▸ WHAT NEEDS TO BE DONE:
Decide whether each statement below agrees with the passage on oil production in Venezuela, answering yes or no and quoting the deciding words exactly.
1. All of the fields that Chevron operates in Venezuela are onshore.
2. Chevron is a non-operating partner in several further fields.
3. Reports of the crumbling infrastructure are few and vague.

━━ QUOTED PASSAGE

I think companies will eventually get back in the region after some tip toeing around.

I don’t know who has been to the sites to really say exactly what the issues are or if the heads of the industry are just speculating on how the equipment is really functioning and to what degree of degradation the sites are really in.

There’s not a lot of info on who has actually stepped foot into the area to get a first hand look at what needs what.

If a production mark of say 1.5M barrels a day can be achieved (I think they can produce 800k now) that would be a good start.

Their reserves are supposed to be over 300B barrels (reserves are what they actually know is available with some pretty good certainty) so the oil is there, it’s just a matter of getting it out and to the market.

Chevron operates about 5 fields in Venezuela, both onshore and offshore. They're also non-operating partners in several others. So Chevron employees and contractors (who service other fields operated by Venezuelans) have surely visited facilities all around the country. While I'm sure Chevron's facilities have received better maintenance, there are widespread, detailed reports of the crumbling infrastructure. Two decades of little to no maintenance along with parts scavenging takes a heavy toll.

━━━━
━━ DATA RECORDS

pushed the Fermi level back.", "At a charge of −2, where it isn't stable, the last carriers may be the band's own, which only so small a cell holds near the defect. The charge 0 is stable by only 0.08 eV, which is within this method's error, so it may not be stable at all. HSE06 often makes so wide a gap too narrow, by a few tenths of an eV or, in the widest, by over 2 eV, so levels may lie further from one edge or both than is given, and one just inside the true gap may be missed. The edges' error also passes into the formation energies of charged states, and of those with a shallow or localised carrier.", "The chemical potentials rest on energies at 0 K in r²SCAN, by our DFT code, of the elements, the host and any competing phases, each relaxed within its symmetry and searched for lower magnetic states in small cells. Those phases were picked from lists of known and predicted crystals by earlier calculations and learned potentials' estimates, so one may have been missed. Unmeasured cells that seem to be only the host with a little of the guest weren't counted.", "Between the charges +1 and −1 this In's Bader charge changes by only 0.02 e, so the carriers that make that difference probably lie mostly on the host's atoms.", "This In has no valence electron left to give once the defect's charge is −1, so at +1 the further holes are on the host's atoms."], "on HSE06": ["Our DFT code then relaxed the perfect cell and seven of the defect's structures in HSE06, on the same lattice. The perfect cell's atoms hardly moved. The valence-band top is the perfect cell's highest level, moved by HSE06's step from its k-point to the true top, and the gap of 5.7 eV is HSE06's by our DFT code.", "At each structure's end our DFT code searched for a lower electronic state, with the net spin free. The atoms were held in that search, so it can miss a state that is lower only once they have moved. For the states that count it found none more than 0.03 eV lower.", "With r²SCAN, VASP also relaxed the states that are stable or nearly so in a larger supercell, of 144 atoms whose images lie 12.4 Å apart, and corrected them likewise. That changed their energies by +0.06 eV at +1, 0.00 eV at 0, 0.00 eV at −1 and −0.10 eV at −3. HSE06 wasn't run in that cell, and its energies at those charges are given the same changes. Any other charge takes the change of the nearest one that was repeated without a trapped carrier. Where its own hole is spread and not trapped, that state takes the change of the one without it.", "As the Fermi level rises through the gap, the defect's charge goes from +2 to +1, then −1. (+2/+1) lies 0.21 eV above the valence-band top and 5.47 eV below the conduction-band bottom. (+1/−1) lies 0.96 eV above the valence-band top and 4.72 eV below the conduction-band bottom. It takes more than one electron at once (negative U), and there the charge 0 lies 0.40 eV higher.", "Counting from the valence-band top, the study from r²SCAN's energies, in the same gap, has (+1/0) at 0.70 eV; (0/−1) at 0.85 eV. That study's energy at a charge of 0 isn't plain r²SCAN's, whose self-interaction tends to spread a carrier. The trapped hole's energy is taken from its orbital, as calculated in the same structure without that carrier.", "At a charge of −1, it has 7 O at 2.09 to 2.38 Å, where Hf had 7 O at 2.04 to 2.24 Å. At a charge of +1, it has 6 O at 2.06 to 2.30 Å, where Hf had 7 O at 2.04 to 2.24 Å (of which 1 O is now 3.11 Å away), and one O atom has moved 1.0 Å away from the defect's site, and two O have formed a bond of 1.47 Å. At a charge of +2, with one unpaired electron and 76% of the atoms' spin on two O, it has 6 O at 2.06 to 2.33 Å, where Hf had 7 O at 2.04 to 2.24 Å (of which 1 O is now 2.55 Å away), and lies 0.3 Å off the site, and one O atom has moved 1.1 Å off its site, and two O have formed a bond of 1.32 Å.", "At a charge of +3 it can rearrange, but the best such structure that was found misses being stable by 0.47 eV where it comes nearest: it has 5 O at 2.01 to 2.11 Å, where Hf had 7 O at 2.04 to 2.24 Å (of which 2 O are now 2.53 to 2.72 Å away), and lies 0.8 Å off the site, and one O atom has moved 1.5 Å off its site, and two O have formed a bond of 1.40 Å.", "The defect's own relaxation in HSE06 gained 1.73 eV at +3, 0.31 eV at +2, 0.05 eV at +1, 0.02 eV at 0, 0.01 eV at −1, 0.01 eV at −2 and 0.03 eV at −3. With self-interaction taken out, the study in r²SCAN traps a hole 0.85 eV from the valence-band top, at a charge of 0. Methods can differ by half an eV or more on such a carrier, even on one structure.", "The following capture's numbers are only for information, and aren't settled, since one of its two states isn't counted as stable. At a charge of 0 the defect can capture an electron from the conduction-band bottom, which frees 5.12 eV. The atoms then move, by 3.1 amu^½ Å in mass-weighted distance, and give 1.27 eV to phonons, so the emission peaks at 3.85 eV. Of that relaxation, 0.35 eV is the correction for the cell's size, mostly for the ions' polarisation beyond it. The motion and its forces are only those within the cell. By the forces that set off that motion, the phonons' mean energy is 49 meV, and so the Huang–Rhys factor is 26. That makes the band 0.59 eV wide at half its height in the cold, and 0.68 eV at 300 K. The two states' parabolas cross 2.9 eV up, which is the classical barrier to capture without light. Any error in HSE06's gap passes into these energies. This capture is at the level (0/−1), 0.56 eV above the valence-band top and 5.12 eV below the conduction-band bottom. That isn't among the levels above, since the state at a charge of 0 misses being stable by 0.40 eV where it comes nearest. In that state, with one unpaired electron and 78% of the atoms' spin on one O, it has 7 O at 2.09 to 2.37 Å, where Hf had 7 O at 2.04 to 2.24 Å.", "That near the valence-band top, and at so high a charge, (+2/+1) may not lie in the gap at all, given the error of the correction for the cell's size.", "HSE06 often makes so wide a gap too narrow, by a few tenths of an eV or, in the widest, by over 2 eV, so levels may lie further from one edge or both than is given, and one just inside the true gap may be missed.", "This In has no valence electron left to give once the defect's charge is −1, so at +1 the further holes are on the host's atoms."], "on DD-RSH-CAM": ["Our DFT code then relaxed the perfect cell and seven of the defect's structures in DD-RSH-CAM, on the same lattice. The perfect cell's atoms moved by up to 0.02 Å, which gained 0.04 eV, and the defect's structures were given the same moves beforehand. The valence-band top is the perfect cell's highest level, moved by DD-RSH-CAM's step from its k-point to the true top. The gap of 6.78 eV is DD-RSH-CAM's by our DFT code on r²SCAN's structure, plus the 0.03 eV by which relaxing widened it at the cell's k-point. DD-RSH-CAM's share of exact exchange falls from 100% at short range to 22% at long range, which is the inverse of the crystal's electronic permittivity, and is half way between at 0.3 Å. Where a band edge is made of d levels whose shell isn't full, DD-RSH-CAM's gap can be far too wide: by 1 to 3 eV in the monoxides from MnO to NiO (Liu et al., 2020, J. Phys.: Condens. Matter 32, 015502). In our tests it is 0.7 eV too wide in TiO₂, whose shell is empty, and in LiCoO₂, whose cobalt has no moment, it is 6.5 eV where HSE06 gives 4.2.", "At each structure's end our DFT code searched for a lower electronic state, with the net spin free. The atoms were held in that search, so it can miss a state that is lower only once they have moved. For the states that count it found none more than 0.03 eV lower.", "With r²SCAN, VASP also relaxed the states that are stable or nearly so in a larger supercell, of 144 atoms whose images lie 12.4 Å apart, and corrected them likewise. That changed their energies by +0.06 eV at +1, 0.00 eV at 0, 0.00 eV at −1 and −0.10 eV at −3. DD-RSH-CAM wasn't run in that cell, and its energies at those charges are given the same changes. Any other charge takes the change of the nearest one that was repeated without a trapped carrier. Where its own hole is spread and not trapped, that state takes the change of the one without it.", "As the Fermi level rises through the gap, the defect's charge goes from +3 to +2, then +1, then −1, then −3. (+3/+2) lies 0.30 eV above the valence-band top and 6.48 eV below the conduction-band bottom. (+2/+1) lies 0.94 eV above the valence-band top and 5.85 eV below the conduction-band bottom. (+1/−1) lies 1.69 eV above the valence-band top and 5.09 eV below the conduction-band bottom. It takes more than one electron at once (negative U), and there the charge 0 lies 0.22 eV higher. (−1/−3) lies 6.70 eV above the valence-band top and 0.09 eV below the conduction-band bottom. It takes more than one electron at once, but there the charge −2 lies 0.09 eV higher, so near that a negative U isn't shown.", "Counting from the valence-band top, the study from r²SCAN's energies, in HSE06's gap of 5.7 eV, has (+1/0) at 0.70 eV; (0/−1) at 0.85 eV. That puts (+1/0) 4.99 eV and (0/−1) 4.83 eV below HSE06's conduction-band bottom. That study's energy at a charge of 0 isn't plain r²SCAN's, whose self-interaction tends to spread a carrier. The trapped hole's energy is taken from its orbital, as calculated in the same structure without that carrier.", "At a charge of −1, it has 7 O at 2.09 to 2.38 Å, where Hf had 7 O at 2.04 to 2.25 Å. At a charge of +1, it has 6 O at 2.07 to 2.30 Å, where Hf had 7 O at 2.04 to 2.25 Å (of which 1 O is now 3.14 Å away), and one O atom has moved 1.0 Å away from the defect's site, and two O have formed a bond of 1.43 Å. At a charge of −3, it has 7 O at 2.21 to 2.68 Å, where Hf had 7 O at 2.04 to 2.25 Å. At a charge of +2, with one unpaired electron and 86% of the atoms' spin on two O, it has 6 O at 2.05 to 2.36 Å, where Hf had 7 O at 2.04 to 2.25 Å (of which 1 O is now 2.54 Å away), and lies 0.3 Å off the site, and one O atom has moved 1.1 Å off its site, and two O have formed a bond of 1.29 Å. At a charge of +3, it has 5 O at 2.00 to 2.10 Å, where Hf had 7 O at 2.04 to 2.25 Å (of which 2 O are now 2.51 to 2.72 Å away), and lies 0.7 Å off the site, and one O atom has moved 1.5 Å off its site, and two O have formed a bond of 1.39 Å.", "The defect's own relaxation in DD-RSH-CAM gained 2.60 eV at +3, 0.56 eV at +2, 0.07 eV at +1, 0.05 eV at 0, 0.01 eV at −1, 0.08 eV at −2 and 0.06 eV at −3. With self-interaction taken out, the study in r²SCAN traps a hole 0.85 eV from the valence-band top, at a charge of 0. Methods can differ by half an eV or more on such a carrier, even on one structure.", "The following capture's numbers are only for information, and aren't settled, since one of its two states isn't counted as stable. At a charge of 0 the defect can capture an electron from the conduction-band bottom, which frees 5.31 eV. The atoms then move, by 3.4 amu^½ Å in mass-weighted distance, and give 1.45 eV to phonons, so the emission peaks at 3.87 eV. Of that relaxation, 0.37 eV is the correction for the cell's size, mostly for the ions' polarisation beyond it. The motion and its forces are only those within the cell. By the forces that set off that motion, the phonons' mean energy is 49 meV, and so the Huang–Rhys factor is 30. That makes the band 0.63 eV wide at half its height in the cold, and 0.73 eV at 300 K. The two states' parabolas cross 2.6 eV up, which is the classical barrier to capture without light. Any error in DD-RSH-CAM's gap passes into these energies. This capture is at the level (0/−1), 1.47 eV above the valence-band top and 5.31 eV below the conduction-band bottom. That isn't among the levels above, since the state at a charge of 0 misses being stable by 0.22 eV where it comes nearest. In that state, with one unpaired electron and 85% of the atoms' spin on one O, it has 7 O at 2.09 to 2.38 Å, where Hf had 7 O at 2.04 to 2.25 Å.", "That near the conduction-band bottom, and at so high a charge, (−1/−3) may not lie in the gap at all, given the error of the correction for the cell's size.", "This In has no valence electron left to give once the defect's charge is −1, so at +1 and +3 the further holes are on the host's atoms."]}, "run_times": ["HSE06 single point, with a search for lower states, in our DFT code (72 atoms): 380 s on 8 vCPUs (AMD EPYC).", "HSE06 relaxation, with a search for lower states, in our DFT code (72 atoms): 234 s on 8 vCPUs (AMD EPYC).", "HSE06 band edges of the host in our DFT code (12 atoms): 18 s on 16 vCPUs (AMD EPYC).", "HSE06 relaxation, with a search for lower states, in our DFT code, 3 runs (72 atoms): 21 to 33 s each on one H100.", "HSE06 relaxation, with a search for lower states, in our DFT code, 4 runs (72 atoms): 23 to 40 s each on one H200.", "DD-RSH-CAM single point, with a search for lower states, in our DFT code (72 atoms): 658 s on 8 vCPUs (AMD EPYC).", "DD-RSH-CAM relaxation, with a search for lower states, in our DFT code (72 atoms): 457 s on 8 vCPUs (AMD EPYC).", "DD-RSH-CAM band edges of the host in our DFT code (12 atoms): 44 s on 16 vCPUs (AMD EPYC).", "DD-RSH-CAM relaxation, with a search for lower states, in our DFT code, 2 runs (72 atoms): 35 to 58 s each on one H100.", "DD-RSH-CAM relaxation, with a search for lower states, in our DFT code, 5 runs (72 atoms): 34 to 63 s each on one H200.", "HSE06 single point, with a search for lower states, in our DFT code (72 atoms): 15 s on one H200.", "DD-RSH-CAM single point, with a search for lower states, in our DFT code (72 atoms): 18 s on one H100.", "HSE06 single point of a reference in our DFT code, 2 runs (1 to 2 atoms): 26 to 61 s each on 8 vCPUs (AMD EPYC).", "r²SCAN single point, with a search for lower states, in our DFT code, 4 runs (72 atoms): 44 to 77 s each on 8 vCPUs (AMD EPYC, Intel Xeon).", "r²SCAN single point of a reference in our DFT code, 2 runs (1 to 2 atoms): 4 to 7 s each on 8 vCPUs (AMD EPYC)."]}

━━━━
━━ DATA RECORDS

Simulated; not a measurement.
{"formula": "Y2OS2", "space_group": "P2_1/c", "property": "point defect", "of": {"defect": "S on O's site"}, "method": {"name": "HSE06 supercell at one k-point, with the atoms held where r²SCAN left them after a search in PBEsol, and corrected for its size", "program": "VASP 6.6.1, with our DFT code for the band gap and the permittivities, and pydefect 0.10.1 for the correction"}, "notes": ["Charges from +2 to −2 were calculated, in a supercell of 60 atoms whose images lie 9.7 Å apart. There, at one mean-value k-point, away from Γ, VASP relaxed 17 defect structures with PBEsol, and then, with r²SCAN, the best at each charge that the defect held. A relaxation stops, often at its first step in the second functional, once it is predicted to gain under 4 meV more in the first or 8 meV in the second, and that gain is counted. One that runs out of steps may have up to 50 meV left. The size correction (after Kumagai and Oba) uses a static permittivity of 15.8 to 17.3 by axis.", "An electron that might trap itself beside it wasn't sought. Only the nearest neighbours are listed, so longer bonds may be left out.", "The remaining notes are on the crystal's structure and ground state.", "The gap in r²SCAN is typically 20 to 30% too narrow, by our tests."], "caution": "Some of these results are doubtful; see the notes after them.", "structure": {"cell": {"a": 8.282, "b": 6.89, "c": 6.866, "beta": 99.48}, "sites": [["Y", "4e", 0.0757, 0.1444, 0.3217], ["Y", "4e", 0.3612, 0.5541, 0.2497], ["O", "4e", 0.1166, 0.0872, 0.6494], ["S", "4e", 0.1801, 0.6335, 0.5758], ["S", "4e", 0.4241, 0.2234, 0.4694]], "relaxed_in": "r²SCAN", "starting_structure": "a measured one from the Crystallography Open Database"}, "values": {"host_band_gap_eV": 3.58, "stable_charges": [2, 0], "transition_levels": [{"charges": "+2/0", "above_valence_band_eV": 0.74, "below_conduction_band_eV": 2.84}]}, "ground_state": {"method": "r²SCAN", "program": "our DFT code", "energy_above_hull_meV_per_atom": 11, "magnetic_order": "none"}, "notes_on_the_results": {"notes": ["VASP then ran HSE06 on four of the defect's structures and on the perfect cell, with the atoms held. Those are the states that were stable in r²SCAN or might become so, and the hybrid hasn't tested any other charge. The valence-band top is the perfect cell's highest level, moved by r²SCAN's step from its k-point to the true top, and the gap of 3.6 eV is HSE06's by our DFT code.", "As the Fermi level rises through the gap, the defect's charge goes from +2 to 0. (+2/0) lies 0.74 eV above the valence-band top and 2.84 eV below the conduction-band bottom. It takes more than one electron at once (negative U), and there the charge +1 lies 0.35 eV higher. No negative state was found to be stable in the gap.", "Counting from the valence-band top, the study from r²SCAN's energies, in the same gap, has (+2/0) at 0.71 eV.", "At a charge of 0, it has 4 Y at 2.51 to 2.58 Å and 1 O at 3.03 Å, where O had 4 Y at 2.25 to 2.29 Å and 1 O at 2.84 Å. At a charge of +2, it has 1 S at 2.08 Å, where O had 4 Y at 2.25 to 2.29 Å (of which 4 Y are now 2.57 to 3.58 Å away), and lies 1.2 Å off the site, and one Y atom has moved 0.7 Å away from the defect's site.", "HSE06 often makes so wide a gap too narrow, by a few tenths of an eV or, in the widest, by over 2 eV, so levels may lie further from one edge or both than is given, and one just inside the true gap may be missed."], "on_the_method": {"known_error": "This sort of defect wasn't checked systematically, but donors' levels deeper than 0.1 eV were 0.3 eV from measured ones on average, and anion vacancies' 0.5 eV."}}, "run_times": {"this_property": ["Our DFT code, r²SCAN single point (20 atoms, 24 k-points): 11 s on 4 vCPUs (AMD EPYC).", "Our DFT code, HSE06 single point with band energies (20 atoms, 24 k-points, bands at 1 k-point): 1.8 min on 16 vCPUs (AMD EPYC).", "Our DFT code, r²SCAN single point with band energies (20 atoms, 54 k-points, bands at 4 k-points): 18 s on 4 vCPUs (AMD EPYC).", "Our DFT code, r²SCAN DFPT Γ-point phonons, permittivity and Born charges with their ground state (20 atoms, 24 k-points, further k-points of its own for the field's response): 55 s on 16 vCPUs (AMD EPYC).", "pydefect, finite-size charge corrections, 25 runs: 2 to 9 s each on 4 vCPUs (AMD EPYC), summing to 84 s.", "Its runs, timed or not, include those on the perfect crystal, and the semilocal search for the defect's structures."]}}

━━━━

▸ RESPONSE TO THIS TASK:
1. No: "both onshore and offshore"
2. Yes: "They're also non-operating partners in several others."
3. No: "there are widespread, detailed reports of the crumbling infrastructure"